• **Requirement**
Your answer must contain each line of the data, copied exactly.

• **Source data**

::::::

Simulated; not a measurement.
{"formula": "TlAgFe2Cl8", "space_group": "R-3", "property": "band gap", "method": {"name": "HSE06, without phonons or spin–orbit coupling, but for the values that name the coupling", "program": "dft", "known_error": "In our tests on 44 magnetic insulators of 3d metals, HSE06 missed the measured gap, mostly an edge of absorption, by 0.7 eV on average, and was usually too wide."}, "notes": ["Whether the gap is direct is judged in the zone of the magnetic cell, which is twice as large as the crystal's primitive cell and folds its bands.", "Excitations within a partly filled d shell can absorb light far below this gap.", "That is with the moments along c, and is only an estimate, since a magnet's band edges may be other states in the two methods.", "The remaining notes are on the crystal's structure and ground state.", "r²SCAN+U+rVV10 can choose the wrong magnetic order, or give one to a crystal that really has none."], "structure": {"cell": {"a": 6.314, "c": 26.577}, "sites": [["Tl", "3a", 0, 0, 0], ["Ag", "3b", 0, 0, 0.5], ["Fe", "6c", 0, 0, 0.2505], ["Cl", "6c", 0, 0, 0.3334], ["Cl", "18f", -0.0106, 0.343, 0.4409]], "relaxed_in": "r²SCAN+U+rVV10 (U = 2.5 eV on Fe)", "starting_structure": "a calculated one from the Alexandria database"}, "values": {"band_gap_eV": 2.87, "gap_type": "direct", "least_direct_gap_eV": 2.87, "band_gap_with_spin_orbit_eV": 2.83, "sizes_of_the_largest_moments_within_atomic_spheres_μB": {"Fe": 3.92, "Cl": 0.15}}, "ground_state": {"method": "r²SCAN+U+rVV10", "program": "dft", "energy_above_hull_meV_per_atom": 8, "band_gap_eV": 1.92, "band_gap_with_spin_orbit_eV": 1.88, "magnetic_order": "antiferromagnetic"}, "notes_on_the_results": {"notes": ["The gap with spin–orbit coupling is HSE06's, less the 0.04 eV that the coupling takes from the gap in r²SCAN+U+rVV10 on this structure."]}, "run_times": {"this_property": ["HSE06 single point with band energies (24 atoms, 18 k-points, bands at 9 k-points, spin-polarised): 2.2 min on 32 vCPUs (Intel Xeon)."]}}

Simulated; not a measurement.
{"formula": "Ca4Mg4Ru3H22", "space_group": "P-43m", "property": "spin–orbit splittings at the band edges", "method": {"name": "r²SCAN with spin–orbit coupling", "program": "dft", "known_error": "In our tests on 11 semiconductors with no atom heavier than tellurium, r²SCAN's split-off energies were typically 5% under the measured ones (in Carrier and Wei, arXiv:cond-mat/0403409), while its gaps are usually too narrow, and its spin splittings have had only one test against measurement (Sakano et al., arXiv:1205.3005)."}, "notes": ["The bands, and so the gap, were made self-consistent with spin–orbit coupling, with no atom moved.", "The remaining notes are on the crystal's structure and ground state.", "The gap in r²SCAN is typically 20 to 30% too narrow, by our tests."], "values": {"r²SCAN_gap_without_the_coupling_eV": 2.84, "r²SCAN_gap_with_the_coupling_eV": 2.8, "valence_top_at": "Γ", "conduction_bottom_at": "Γ", "valence_spin_splitting_meV": 6, "conduction_spin_splitting_meV": 0, "conduction_spin_splitting_coefficient_α_eV_Å": "under 0.05"}, "structure": {"cell": {"a": 6.809}, "sites": [["Ca", "4e", 0.2042, 0.2042, 0.2042], ["Mg", "4e", 0.7119, 0.7119, 0.7119], ["Ru", "3c", 0, 0.5, 0.5], ["H", "4e", 0.8705, 0.8705, 0.8705], ["H", "6g", 0.2468, 0.5, 0.5], ["H", "12h", 0.2523, 0.5, 0]], "relaxed_in": "r²SCAN", "starting_structure": "a guess, made by putting other elements into another crystal's structure, and relaxing or resizing it with learned potentials"}, "ground_state": {"method": "r²SCAN", "program": "dft", "energy_above_hull_meV_per_atom": 0, "magnetic_order": "none"}, "notes_on_the_results": {"notes": ["Without the coupling, the valence edge at Γ is a threefold level. With it, the second pair of levels there lies under 1 meV lower than the first, and the third 110 meV lower. The closest fit to one threefold level has a split-off energy of 110 meV. That doesn't count as a value, since without the coupling another level lies only 231 meV beyond it, and may be among those pairs.", "Without the coupling, the conduction edge isn't a threefold level that lies clear of the other bands, so it gets no split-off energy.", "Spins at the valence edge: the band's two branches lie 5.7 meV apart. The edge lies 0.109 Å⁻¹ from Γ, where time reversal makes them meet, and under 1 meV higher than the band there. At Γ the level is fourfold, or nearly, so no one linear coefficient describes it.", "Spins at the conduction edge: the band's two branches lie within 1 meV of each other. Near Γ they have no splitting that is linear in k, or one with a coefficient under 0.05 eV Å."]}, "run_times": {"this_property": ["r²SCAN+SOC single point with band energies (33 atoms, 32 k-points, with a search for the band edges over many further k-points): 60 s on 16 vCPUs (Intel Xeon)."]}}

::::::

• **Result of this task**
Simulated; not a measurement.
{"formula": "TlAgFe2Cl8", "space_group": "R-3", "property": "band gap", "method": {"name": "HSE06, without phonons or spin–orbit coupling, but for the values that name the coupling", "program": "dft", "known_error": "In our tests on 44 magnetic insulators of 3d metals, HSE06 missed the measured gap, mostly an edge of absorption, by 0.7 eV on average, and was usually too wide."}, "notes": ["Whether the gap is direct is judged in the zone of the magnetic cell, which is twice as large as the crystal's primitive cell and folds its bands.", "Excitations within a partly filled d shell can absorb light far below this gap.", "That is with the moments along c, and is only an estimate, since a magnet's band edges may be other states in the two methods.", "The remaining notes are on the crystal's structure and ground state.", "r²SCAN+U+rVV10 can choose the wrong magnetic order, or give one to a crystal that really has none."], "structure": {"cell": {"a": 6.314, "c": 26.577}, "sites": [["Tl", "3a", 0, 0, 0], ["Ag", "3b", 0, 0, 0.5], ["Fe", "6c", 0, 0, 0.2505], ["Cl", "6c", 0, 0, 0.3334], ["Cl", "18f", -0.0106, 0.343, 0.4409]], "relaxed_in": "r²SCAN+U+rVV10 (U = 2.5 eV on Fe)", "starting_structure": "a calculated one from the Alexandria database"}, "values": {"band_gap_eV": 2.87, "gap_type": "direct", "least_direct_gap_eV": 2.87, "band_gap_with_spin_orbit_eV": 2.83, "sizes_of_the_largest_moments_within_atomic_spheres_μB": {"Fe": 3.92, "Cl": 0.15}}, "ground_state": {"method": "r²SCAN+U+rVV10", "program": "dft", "energy_above_hull_meV_per_atom": 8, "band_gap_eV": 1.92, "band_gap_with_spin_orbit_eV": 1.88, "magnetic_order": "antiferromagnetic"}, "notes_on_the_results": {"notes": ["The gap with spin–orbit coupling is HSE06's, less the 0.04 eV that the coupling takes from the gap in r²SCAN+U+rVV10 on this structure."]}, "run_times": {"this_property": ["HSE06 single point with band energies (24 atoms, 18 k-points, bands at 9 k-points, spin-polarised): 2.2 min on 32 vCPUs (Intel Xeon)."]}}

Simulated; not a measurement.
{"formula": "Ca4Mg4Ru3H22", "space_group": "P-43m", "property": "spin–orbit splittings at the band edges", "method": {"name": "r²SCAN with spin–orbit coupling", "program": "dft", "known_error": "In our tests on 11 semiconductors with no atom heavier than tellurium, r²SCAN's split-off energies were typically 5% under the measured ones (in Carrier and Wei, arXiv:cond-mat/0403409), while its gaps are usually too narrow, and its spin splittings have had only one test against measurement (Sakano et al., arXiv:1205.3005)."}, "notes": ["The bands, and so the gap, were made self-consistent with spin–orbit coupling, with no atom moved.", "The remaining notes are on the crystal's structure and ground state.", "The gap in r²SCAN is typically 20 to 30% too narrow, by our tests."], "values": {"r²SCAN_gap_without_the_coupling_eV": 2.84, "r²SCAN_gap_with_the_coupling_eV": 2.8, "valence_top_at": "Γ", "conduction_bottom_at": "Γ", "valence_spin_splitting_meV": 6, "conduction_spin_splitting_meV": 0, "conduction_spin_splitting_coefficient_α_eV_Å": "under 0.05"}, "structure": {"cell": {"a": 6.809}, "sites": [["Ca", "4e", 0.2042, 0.2042, 0.2042], ["Mg", "4e", 0.7119, 0.7119, 0.7119], ["Ru", "3c", 0, 0.5, 0.5], ["H", "4e", 0.8705, 0.8705, 0.8705], ["H", "6g", 0.2468, 0.5, 0.5], ["H", "12h", 0.2523, 0.5, 0]], "relaxed_in": "r²SCAN", "starting_structure": "a guess, made by putting other elements into another crystal's structure, and relaxing or resizing it with learned potentials"}, "ground_state": {"method": "r²SCAN", "program": "dft", "energy_above_hull_meV_per_atom": 0, "magnetic_order": "none"}, "notes_on_the_results": {"notes": ["Without the coupling, the valence edge at Γ is a threefold level. With it, the second pair of levels there lies under 1 meV lower than the first, and the third 110 meV lower. The closest fit to one threefold level has a split-off energy of 110 meV. That doesn't count as a value, since without the coupling another level lies only 231 meV beyond it, and may be among those pairs.", "Without the coupling, the conduction edge isn't a threefold level that lies clear of the other bands, so it gets no split-off energy.", "Spins at the valence edge: the band's two branches lie 5.7 meV apart. The edge lies 0.109 Å⁻¹ from Γ, where time reversal makes them meet, and under 1 meV higher than the band there. At Γ the level is fourfold, or nearly, so no one linear coefficient describes it.", "Spins at the conduction edge: the band's two branches lie within 1 meV of each other. Near Γ they have no splitting that is linear in k, or one with a coefficient under 0.05 eV Å."]}, "run_times": {"this_property": ["r²SCAN+SOC single point with band energies (33 atoms, 32 k-points, with a search for the band edges over many further k-points): 60 s on 16 vCPUs (Intel Xeon)."]}}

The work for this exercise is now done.